This is the third in the series of posts that deals with the Part 36 provisions coming into force on the 6th April 2015. Here we look at the rules restricting disclosure of a Part 36 offer and some important new provisions.
RESTRICTIONS OF DISCLOSURE OF A PART 36 OFFER
The provisions preventing disclosure of a Part 36 offer until after a case has been decided are retained. However there are new provisions that deal specifically with the situation when there is a split trial or where some, but not all, of the issues are decided.
THE NEW RULE
Restriction on disclosure of a Part 36 offer
36.16.—(1) A Part 36 offer will be treated as “without prejudice except as to costs”.
(2) The fact that a Part 36 offer has been made and the terms of such offer must not be
communicated to the trial judge until the case has been decided.
(3) Paragraph (2) does not apply—
(a) where the defence of tender before claim has been raised;
(b) where the proceedings have been stayed under rule 36.14 following acceptance of
a Part 36 offer;
(c) where the offeror and the offeree agree in writing that it should not apply; or
(d) where, although the case has not been decided—
(i) any part of, or issue in, the case has been decided; and
(ii) the Part 36 offer relates only to parts or issues that have been decided.
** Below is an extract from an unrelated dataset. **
Calculated properties

Y12TlSn3 (space group P4/mmm); HSE06; density of states within about 0.4 eV of the Fermi level: 1.116 states/eV per atom
orthorhombic Al<sub>8</sub>NbNi<sub>2</sub> (space group No. 71), biaxial ε<sub>∥</sub> = +4.5%, (100) plane; HSE06; density of states within about 0.4 eV of the Fermi level: 0.231 states/eV per atom; energy relative to the unstrained cell: 34.03 meV/atom; mean in-plane stress, positive in tension: 7.666 GPa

(4) In a case to which paragraph (3)(d)(i) applies, the trial judge—
(a) may be told whether or not there are Part 36 offers other than those referred to in
paragraph (3)(d)(ii); but
(b) must not be told the terms of any such other offers unless any of paragraphs (3)(a)
to (c) applies.”
THE NEW PROVISIONS
The new provisions are the sections in bold. In essence where the hearing or trial does not determine all the issues:
- The judge may be told about any Part 36 offers which relate to the issues decided.
- The judge must not be told of the terms of any other offers (unless the defence is one of tender before action; the proceedings are stayed following acceptance of a Part 36 offer or the parties agree in writing that 36.16(2) should not apply).
So, for instance, after a trial on liability the judge can be told of any offers in relation to liability but not in relation to damages.